The Rise Of Female Sex Tourism

Many travelers are looking for sexual adventures – and are willing to pay for it. Minors are victims as well; however, many tourist destinations shy away from addressing this issue. Experts underscore that sex tourism is a very varied phenomenon found in almost every country in the world. Even though the usual “traditional” picture of sex tourism is associated with the exploitation of women by men, little attention is paid to the growing popularity of the opposite phenomenon, when women exploit men.

John Mac Ghlionn makes a big accusation against women that they behave ‘like men’ when they develop female sex tourism. First of all, the question arises of how this generally differs from men’s and whether it is so bad if this phenomenon exists. There is an opinion that the sex industry, including sex tourism, should either be condemned and fought on both sides or not choose ‘favorites.’ The author also emphasizes this “Why should we consider male sex tourism and female sex tourism as completely different entities? We shouldn’t.” (Ghlionn). On the other hand, many women, speaking up for their rights and equality in general, do not want to fall under the so-called ‘male’ behavior, so the developing female sex tourism is condemned more than males. I do not consider there is a reason to divide it into male and female, so I agree with the author since the essence remains the same: people are looking for physical contact and go where it is offered.
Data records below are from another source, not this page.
Relaxed structures: Fd-3m LaRh2(110) on Cmc21 HfGeTe4(010)

2 cells of LaRh2(110) on 2 of HfGeTe4(010), with [001] along [100]; the film is strained by +4.4% and +2.3% in the plane and −3.2% along its normal. The learned potential PET-MAD placed the film on the substrate, for up to three pairs of terminations. DFT then relaxed up to 6 Å on each side of the interface, with the rest of the substrate held and the rest of the film rigid, and the same atoms of each slab alone.

The interface (12 Ge, 12 Hf, 20 La, 40 Rh and 48 Te atoms), relaxed in r2SCAN+rVV10:
132
Lattice="7.9606 0 0 0 11.0356 0 0 0 50.4" pbc="T T F"
Te 0.003 10.693 7.224
Te 3.983 10.693 7.224
Te 0.002 2.099 8.47
Te 3.982 2.099 8.47
Te 1.984 8.017 8.812
Te 5.965 8.017 8.812
Hf 1.988 0.031 9.351
Hf 5.969 0.031 9.351
Te 1.99 4.679 10.477
Te 5.97 4.679 10.477
Ge 3.977 7.636 10.576
Ge 7.958 7.636 10.576
Ge 1.988 2.111 11.254
Ge 5.969 2.111 11.254
Te -0.001 10.209 11.359
Te 3.98 10.209 11.359
Hf 0 5.528 12.478
Hf 3.98 5.528 12.478
Te 0 2.525 13.002
Te 3.98 2.525 13.002
Te 1.99 7.589 13.31
Te 5.97 7.589 13.31
Te 1.99 5.193 14.644
Te 5.97 5.193 14.644
Te 1.99 10.711 15.261
Te 5.97 10.711 15.261
Te 1.99 2.071 16.595
Te 5.97 2.071 16.595
Te 0 8.043 16.903
Te 3.98 8.043 16.903
Hf 0 0.01 17.427
Hf 3.98 0.01 17.427
Te 0 4.68 18.575
Te 3.98 4.68 18.575
Ge 1.99 7.607 18.65
Ge 5.97 7.607 18.65
Ge 0 2.09 19.353
Ge 3.98 2.09 19.353
Te 1.99 10.198 19.427
Te 5.97 10.198 19.427
Hf 1.99 5.528 20.576
Hf 5.97 5.528 20.576
Te 1.99 2.525 21.099
Te 5.97 2.525 21.099
Te 0 7.589 21.407
Te 3.98 7.589 21.407
Te 0 5.193 22.741
Te 3.98 5.193 22.741
Te 0 10.711 23.359
Te 3.98 10.711 23.359
Te 0 2.071 24.693
Te 3.98 2.071 24.693
Te 1.99 8.043 25.001
Te 5.97 8.043 25.001
Hf 1.989 0.009 25.492
Hf 5.974 0.018 25.502
Ge 0.014 7.652 26.729
Ge 3.972 7.646 26.78
Te 1.826 4.637 26.929
Te 6.112 4.683 26.868
Te 0.006 10.187 27.438
Ge 1.942 1.979 27.534
Ge 6.032 2.036 27.531
Te 3.982 10.221 27.469
Hf 3.967 5.455 28.644
Hf 0.074 6.027 28.976
Te 3.97 2.259 29.283
Te 0.002 1.84 29.418
Te 2.061 8.084 29.848
Te 5.996 8.084 29.758
Te 6.004 4.767 30.531
Te 1.992 4.885 30.785
Rh 3.999 6.634 31.049
Rh 0.017 8.597 31.428
Rh 3.617 0.913 31.5
Rh 0.004 3.346 31.523
La 7.135 0.479 32.293
La 4.47 9.183 32.457
La 4.587 3.222 32.837
Rh 1.786 10.321 32.846
La 6.926 6.419 32.946
Rh 1.947 7.579 32.943
Rh 1.722 1.97 33.009
Rh 1.691 4.755 33.267
Rh 3.842 0.597 34.125
Rh 7.619 3.286 34.133
Rh 3.888 6.175 34.089
Rh 7.722 8.987 34.093
La 0.72 0.567 35.385
Rh 5.767 1.962 35.419
Rh 5.765 4.749 35.45
Rh 5.753 7.557 35.447
La 2.817 8.932 35.396
Rh 5.769 10.28 35.378
La 2.74 3.286 35.55
La 0.888 6.2 35.561
Rh 3.781 0.617 36.725
Rh 7.757 3.379 36.724
Rh 3.781 6.135 36.725
Rh 7.757 8.897 36.724
La 6.732 0.62 38.034
Rh 1.792 2.001 38.033
La 4.805 3.377 38.036
Rh 1.789 4.759 38.032
La 6.732 6.138 38.034
Rh 1.792 7.519 38.033
La 4.805 8.895 38.036
Rh 1.789 10.276 38.032
Rh 3.81 0.617 39.387
Rh 7.731 3.376 39.387
Rh 3.81 6.135 39.387
Rh 7.731 8.893 39.387
La 0.835 0.616 40.503
La 2.738 3.377 40.504
La 0.835 6.133 40.503
La 2.738 8.895 40.504
Rh 5.767 2.007 40.708
Rh 5.773 4.764 40.708
Rh 5.767 7.525 40.708
Rh 5.773 10.282 40.708
Rh 3.832 0.622 42.011
Rh 7.711 3.376 42.016
Rh 3.832 6.139 42.011
Rh 7.711 8.894 42.016
Rh 1.798 2.001 42.959
Rh 1.786 4.763 42.959
Rh 1.798 7.519 42.959
Rh 1.786 10.281 42.959
La 7.038 0.663 43.197
La 4.466 3.422 43.217
La 7.038 6.181 43.197
La 4.466 8.94 43.217

The strained slab of Fd-3m LaRh2(110) alone (20 La and 40 Rh atoms), relaxed in r2SCAN+rVV10:
60
Lattice="7.9606 0 0 0 11.0356 0 0 0 25.6" pbc="T T F"
Rh 3.847 0.871 7.013
Rh 7.73 3.642 7.014
Rh 3.851 6.39 7.014
Rh 7.732 9.162 7.012
La 6.972 0.453 7.782
La 4.622 3.213 7.8
La 6.963 5.973 7.794
La 4.62 8.735 7.801
Rh 1.803 1.97 8.344
Rh 1.824 4.728 8.344
Rh 1.804 7.487 8.344
Rh 1.826 10.246 8.345
Rh 3.852 0.525 9.526
Rh 7.736 3.281 9.526
Rh 3.851 6.042 9.526
Rh 7.737 8.8 9.525
La 0.789 0.556 10.746
Rh 5.81 1.932 10.741
La 2.832 3.314 10.748
Rh 5.773 4.69 10.741
La 0.792 6.074 10.747
Rh 5.81 7.45 10.741
La 2.832 8.832 10.749
Rh 5.773 10.208 10.74
Rh 3.804 0.581 12.089
Rh 7.78 3.342 12.087
Rh 3.804 6.098 12.089
Rh 7.78 8.86 12.087
La 6.755 0.584 13.397
Rh 1.814 1.964 13.397
La 4.828 3.34 13.4
Rh 1.812 4.722 13.396
La 6.755 6.101 13.397
Rh 1.814 7.482 13.397
La 4.828 8.858 13.4
Rh 1.812 10.24 13.396
Rh 3.833 0.58 14.75
Rh 7.754 3.339 14.75
Rh 3.833 6.098 14.75
Rh 7.754 8.857 14.75
La 0.858 0.579 15.867
La 2.76 3.341 15.867
La 0.858 6.097 15.867
La 2.76 8.858 15.867
Rh 5.79 1.971 16.071
Rh 5.796 4.727 16.071
Rh 5.79 7.489 16.071
Rh 5.796 10.245 16.071
Rh 3.855 0.585 17.374
Rh 7.734 3.34 17.379
Rh 3.855 6.103 17.374
Rh 7.734 8.857 17.379
Rh 1.821 1.965 18.322
Rh 1.809 4.726 18.322
Rh 1.821 7.482 18.322
Rh 1.809 10.244 18.322
La 7.061 0.626 18.56
La 4.489 3.385 18.581
La 7.061 6.144 18.56
La 4.489 8.903 18.581

The interface (12 Ge, 12 Hf, 20 La, 40 Rh and 48 Te atoms), relaxed in r2SCAN+rVV10:
132
Lattice="7.9606 0 0 0 11.0356 0 0 0 50.4" pbc="T T F"
Te 0.003 10.693 6.687
Te 3.983 10.693 6.687
Te 0.002 2.099 7.933
Te 3.982 2.099 7.933
Te 1.984 8.017 8.275
Te 5.965 8.017 8.275
Hf 1.988 0.031 8.814
Hf 5.969 0.031 8.814
Te 1.99 4.679 9.94
Te 5.97 4.679 9.94
Ge 3.977 7.636 10.039
Ge 7.958 7.636 10.039
Ge 1.988 2.111 10.717
Ge 5.969 2.111 10.717
Te -0.001 10.209 10.822
Te 3.98 10.209 10.822
Hf 0 5.528 11.941
Hf 3.98 5.528 11.941
Te 0 2.525 12.465
Te 3.98 2.525 12.465
Te 1.99 7.589 12.773
Te 5.97 7.589 12.773
Te 1.99 5.193 14.107
Te 5.97 5.193 14.107
Te 1.99 10.711 14.724
Te 5.97 10.711 14.724
Te 1.99 2.071 16.058
Te 5.97 2.071 16.058
Te 0 8.043 16.366
Te 3.98 8.043 16.366
Hf 0 0.01 16.89
Hf 3.98 0.01 16.89
Te 0 4.68 18.038
Te 3.98 4.68 18.038
Ge 1.99 7.607 18.113
Ge 5.97 7.607 18.113
Ge 0 2.09 18.816
Ge 3.98 2.09 18.816
Te 1.99 10.198 18.89
Te 5.97 10.198 18.89
Hf 1.99 5.528 20.039
Hf 5.97 5.528 20.039
Te 1.99 2.525 20.562
Te 5.97 2.525 20.562
Te 0 7.589 20.87
Te 3.98 7.589 20.87
Te 0 5.193 22.204
Te 3.98 5.193 22.204
Te 0 10.711 22.822
Te 3.98 10.711 22.822
Te 0 2.071 24.155
Te 3.98 2.071 24.155
Te 1.99 8.043 24.464
Te 5.97 8.043 24.464
Hf 5.998 0.005 24.95
Hf 1.981 0.012 24.954
Te 1.99 4.724 26.218
Ge 3.963 7.624 26.219
Te 6.131 4.675 26.252
Ge 0.01 7.626 26.284
Ge 6.185 2.031 26.835
Ge 2.115 2.103 26.872
Te 3.97 10.213 26.937
Te 0.005 10.227 26.968
Hf 4.068 5.488 28.074
Hf 0.071 5.545 28.376
Te 4.256 2.53 28.626
Te 0.155 2.385 28.673
Te 5.628 7.617 29.061
Te 1.315 7.871 29.502
Te 2.33 4.773 30.124
La 3.296 10.233 30.291
Rh 3.523 7.124 30.69
Rh 3.716 1.578 30.947
Te 7.117 4.604 31.012
La 6.453 1.43 32.062
Rh 1.549 8.762 32.119
Rh 1.58 3.198 32.164
La 6.532 7.733 32.155
Rh 1.599 0.513 32.399
Rh 1.565 6.043 32.364
La 4.431 4.598 32.498
Rh 3.681 7.405 33.399
Rh 3.588 2.006 33.529
Rh 7.596 10.152 33.458
Rh 7.571 4.624 33.6
La 3.04 10.191 34.366
Rh 5.633 0.546 34.796
La 0.613 1.782 34.813
Rh 5.622 6.049 34.8
La 0.684 7.574 34.802
Rh 5.625 8.776 34.803
Rh 5.605 3.264 34.866
La 2.386 4.674 34.871
Rh 3.557 7.399 36.019
Rh 3.575 1.861 36.077
Rh 7.602 10.18 36.099
Rh 7.534 4.668 36.161
Rh 1.618 0.519 37.388
La 6.56 1.899 37.389
Rh 1.62 3.279 37.389
La 4.634 4.655 37.392
Rh 1.618 6.037 37.388
La 6.56 7.417 37.389
Rh 1.62 8.797 37.389
La 4.634 10.173 37.392
Rh 3.627 1.897 38.663
Rh 7.572 4.655 38.735
Rh 3.627 7.414 38.663
Rh 7.572 10.173 38.735
La 0.615 1.897 39.957
La 2.662 4.657 40.01
La 0.615 7.414 39.957
La 2.662 10.175 40.01
Rh 5.553 0.492 40.071
Rh 5.554 3.311 40.066
Rh 5.553 6.01 40.071
Rh 5.554 8.829 40.066
Rh 3.567 1.897 41.226
Rh 3.567 7.414 41.226
Rh 7.547 4.657 41.355
Rh 7.547 10.175 41.355
Rh 1.563 0.546 42.402
Rh 1.566 3.264 42.396
Rh 1.563 6.064 42.402
Rh 1.566 8.782 42.396
La 6.418 1.924 42.55
La 6.418 7.442 42.55
La 3.888 4.68 43.249
La 3.888 10.198 43.249
Rh 3.652 1.936 43.732
Rh 3.652 7.454 43.732

The strained slab of Fd-3m LaRh2(110) alone (20 La and 40 Rh atoms), relaxed in r2SCAN+rVV10:
60
Lattice="7.9606 0 0 0 11.0356 0 0 0 26.88" pbc="T T F"
La 3.411 10.171 6.87
Rh 3.507 1.536 7.239
Rh 3.519 7.779 7.243
La 4.169 4.648 8.249
La 6.359 1.54 8.56
La 6.359 7.764 8.557
Rh 1.699 3.265 8.657
Rh 1.695 6.017 8.654
Rh 1.535 0.529 8.764
Rh 1.538 8.754 8.768
Rh 7.614 4.633 9.732
Rh 3.683 1.933 9.805
Rh 3.685 7.337 9.805
Rh 7.539 10.157 9.798
La 2.894 10.151 10.86
Rh 5.632 3.289 11.006
Rh 5.633 5.981 11.007
Rh 5.628 0.514 11.13
La 0.652 1.859 11.099
La 0.65 7.408 11.097
Rh 5.629 8.756 11.132
La 2.614 4.634 11.159
Rh 3.613 1.9 12.365
Rh 7.592 4.633 12.357
Rh 3.615 7.365 12.365
Rh 7.641 10.152 12.403
Rh 1.668 0.496 13.683
La 6.61 1.876 13.684
Rh 1.67 3.256 13.684
La 4.683 4.632 13.687
Rh 1.668 6.014 13.683
La 6.61 7.393 13.684
Rh 1.67 8.774 13.684
La 4.683 10.15 13.687
Rh 3.677 1.873 14.959
Rh 7.622 4.632 15.03
Rh 3.677 7.391 14.959
Rh 7.622 10.15 15.03
La 0.665 1.873 16.252
La 2.711 4.634 16.305
La 0.665 7.391 16.252
La 2.711 10.151 16.305
Rh 5.602 0.469 16.366
Rh 5.604 3.288 16.361
Rh 5.602 5.986 16.366
Rh 5.604 8.806 16.361
Rh 3.617 1.873 17.521
Rh 3.617 7.391 17.521
Rh 7.596 4.634 17.65
Rh 7.596 10.152 17.65
Rh 1.612 0.523 18.697
Rh 1.615 3.241 18.691
Rh 1.612 6.04 18.697
Rh 1.615 8.759 18.691
La 6.467 1.901 18.845
La 6.467 7.419 18.845
La 3.937 4.657 19.544
La 3.937 10.175 19.544
Rh 3.702 1.913 20.027
Rh 3.702 7.43 20.027

The interface (12 Ge, 12 Hf, 20 La, 40 Rh and 48 Te atoms), relaxed in r2SCAN+rVV10:
132
Lattice="7.9606 0 0 0 11.0356 0 0 0 50.4" pbc="T T F"
Te 0.003 10.693 6.859
Te 3.983 10.693 6.859
Te 0.002 2.099 8.105
Te 3.982 2.099 8.105
Te 1.984 8.017 8.447
Te 5.965 8.017 8.447
Hf 1.988 0.031 8.986
Hf 5.969 0.031 8.986
Te 1.99 4.679 10.112
Te 5.97 4.679 10.112
Ge 3.977 7.636 10.211
Ge 7.958 7.636 10.211
Ge 1.988 2.111 10.889
Ge 5.969 2.111 10.889
Te -0.001 10.209 10.994
Te 3.98 10.209 10.994
Hf 0 5.528 12.113
Hf 3.98 5.528 12.113
Te 0 2.525 12.637
Te 3.98 2.525 12.637
Te 1.99 7.589 12.945
Te 5.97 7.589 12.945
Te 1.99 5.193 14.279
Te 5.97 5.193 14.279
Te 1.99 10.711 14.896
Te 5.97 10.711 14.896
Te 1.99 2.071 16.23
Te 5.97 2.071 16.23
Te 0 8.043 16.538
Te 3.98 8.043 16.538
Hf 0 0.01 17.062
Hf 3.98 0.01 17.062
Te 0 4.68 18.211
Te 3.98 4.68 18.211
Ge 1.99 7.607 18.285
Ge 5.97 7.607 18.285
Ge 0 2.09 18.988
Ge 3.98 2.09 18.988
Te 1.99 10.198 19.062
Te 5.97 10.198 19.062
Hf 1.99 5.528 20.211
Hf 5.97 5.528 20.211
Te 1.99 2.525 20.734
Te 5.97 2.525 20.734
Te 0 7.589 21.042
Te 3.98 7.589 21.042
Te 0 5.193 22.376
Te 3.98 5.193 22.376
Te 0 10.711 22.994
Te 3.98 10.711 22.994
Te 0 2.071 24.328
Te 3.98 2.071 24.328
Te 1.99 8.043 24.636
Te 5.97 8.043 24.636
Hf 1.976 11.032 25.107
Hf 5.98 11.028 25.118
Te 2.016 4.702 26.441
Te 5.988 4.743 26.39
Ge 3.996 7.611 26.441
Ge 7.947 7.616 26.428
Ge 1.994 2.053 26.917
Ge 5.98 2.122 26.956
Te 3.963 10.208 27.121
Te 7.933 10.207 27.144
Hf 7.957 5.558 28.392
Hf 4.043 5.598 28.501
Te 3.926 2.446 28.689
Te 0.115 2.445 28.821
Te 1.938 7.641 28.899
Te 5.917 7.672 29.585
La 5.67 10.985 29.998
Te 6.033 4.448 30.284
Te 2.596 4.731 30.878
Rh 4.928 6.426 31.761
La 1.658 1.689 31.991
Rh 4.842 0.858 32.138
La 1.83 8.189 32.069
Rh 4.841 9.094 32.077
Rh 4.669 3.538 32.321
La 7.935 5.132 32.549
Rh 6.905 2.348 33.264
Rh 6.841 7.688 33.281
Rh 2.875 10.473 33.261
Rh 2.905 5.323 33.421
La 6.311 10.556 34.212
Rh 0.951 0.928 34.601
La 3.885 2.144 34.72
Rh 0.98 3.666 34.682
La 5.661 5.019 34.724
La 3.983 7.95 34.684
Rh 0.885 9.2 34.675
Rh 0.936 6.507 34.777
Rh 6.871 2.297 35.883
Rh 6.812 7.829 35.897
Rh 2.937 10.563 35.9
Rh 2.911 5.056 35.97
Rh 4.881 0.926 37.244
La 1.862 2.305 37.245
Rh 4.883 3.686 37.245
La 7.896 5.062 37.248
Rh 4.881 6.444 37.244
La 1.862 7.823 37.245
Rh 4.883 9.204 37.245
La 7.896 10.579 37.248
Rh 6.868 2.305 38.547
Rh 2.892 5.061 38.549
Rh 6.868 7.823 38.547
Rh 2.892 10.579 38.549
Rh 0.902 0.927 39.925
La 3.849 2.306 39.904
Rh 0.903 3.684 39.926
La 5.901 5.066 39.901
Rh 0.902 6.445 39.925
La 3.849 7.823 39.904
Rh 0.903 9.201 39.926
La 5.901 10.584 39.901
Rh 6.951 2.304 41.152
Rh 2.811 5.065 41.16
Rh 6.951 7.822 41.152
Rh 2.811 10.582 41.16
Rh 4.884 0.92 42.365
Rh 4.881 3.682 42.365
Rh 4.884 6.438 42.365
Rh 4.881 9.2 42.365
La 2.091 2.308 42.888
La 7.667 5.066 42.881
La 2.091 7.826 42.888
La 7.667 10.584 42.881
Rh 6.886 2.309 43.613
Rh 2.89 5.063 43.622
Rh 6.886 7.827 43.613
Rh 2.89 10.581 43.622

The strained slab of Fd-3m LaRh2(110) alone (20 La and 40 Rh atoms), relaxed in r2SCAN+rVV10:
60
Lattice="7.9606 0 0 0 11.0356 0 0 0 25.6" pbc="T T F"
La 7.56 5.395 7.048
La 7.554 10.914 7.046
La 2.109 2.633 7.068
La 2.109 8.154 7.067
Rh 4.733 1.151 7.336
Rh 4.974 3.908 7.332
Rh 4.733 6.669 7.336
Rh 4.976 9.425 7.332
Rh 6.93 2.348 8.234
Rh 2.781 5.104 8.235
Rh 6.93 7.865 8.234
Rh 2.78 10.62 8.234
Rh 0.872 0.954 9.538
Rh 0.874 3.719 9.54
Rh 0.873 6.472 9.539
Rh 0.873 9.237 9.54
La 3.894 2.299 9.743
La 5.816 5.058 9.745
La 3.894 7.817 9.742
La 5.816 10.576 9.746
Rh 6.881 2.318 10.87
Rh 2.829 5.079 10.872
Rh 6.881 7.836 10.87
Rh 2.829 10.597 10.871
Rh 4.856 0.933 12.222
La 1.838 2.312 12.223
Rh 4.858 3.693 12.223
La 7.872 5.068 12.226
Rh 4.856 6.45 12.222
La 1.838 7.83 12.223
Rh 4.858 9.21 12.223
La 7.872 10.586 12.226
Rh 6.843 2.312 13.525
Rh 2.868 5.068 13.527
Rh 6.843 7.83 13.525
Rh 2.868 10.586 13.527
Rh 0.877 0.934 14.903
La 3.825 2.312 14.882
Rh 0.879 3.69 14.904
La 5.876 5.072 14.879
Rh 0.877 6.452 14.903
La 3.825 7.83 14.882
Rh 0.879 9.208 14.904
La 5.876 10.59 14.879
Rh 6.927 2.311 16.13
Rh 2.786 5.071 16.138
Rh 6.927 7.829 16.13
Rh 2.786 10.589 16.138
Rh 4.86 0.927 17.343
Rh 4.856 3.689 17.343
Rh 4.86 6.445 17.343
Rh 4.856 9.207 17.343
La 2.067 2.315 17.866
La 7.643 5.073 17.859
La 2.067 7.832 17.866
La 7.643 10.59 17.859
Rh 6.862 2.316 18.591
Rh 2.866 5.07 18.6
Rh 6.862 7.833 18.591
Rh 2.866 10.588 18.6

I think the author made a more significant rebuke towards women who don’t want to accept sex tourism for what it is. The article’s author emphasizes that women believe that “sexuality is always dirty for men, but empowering for women,” who tend to romanticize it (Ghlionn). They spend their holidays under the romantic banner of getting to know the country, the local population, and its customs. If something arises, only feelings are to blame for everything, in their opinion.

Especially in tourism, we deal with a substantial economic gap between travelers and the local population. It is unethical to use the resulting economic dependence. In the article, the author also raises the topic of racism, caused by the fact that people mostly prefer developing countries if the purpose of their trip is to establish sexual contact. Ghlionn says there is a “racial element” to aging white women seeking sex in Third World countries such as Gambia (Ghlionn). The article emphasizes that the entire sex business is the last resort for those who live below the poverty line and are ready to take desperate steps to make their lives at least a little better. Women, like men, go to places where people are unlikely to say ‘no’ to them.

Another aspect not taken into account by those who use sex services of any kind is mental health: sex work is associated with various emotional burdens. Everyday stresses include conflicts with clients, pimps, partners, and the police, violence, abuse, social discrimination, and stigmatization. At the end of the article, Ghlionn highlights that sex workers, both male, and female, struggle with anxiety, depression, and discrimination. In general, when referring to sex tourism as a dirty ‘male’ occupation, few people consider that the sex industry rarely pays attention to the workers themselves. Discrimination occurs both in the very concept of female or male sex tourism and concerning workers.

Work Cited

Ghlionn, John Mac. “The Rise of Female Sex Tourism.” The Rio Times, 2022.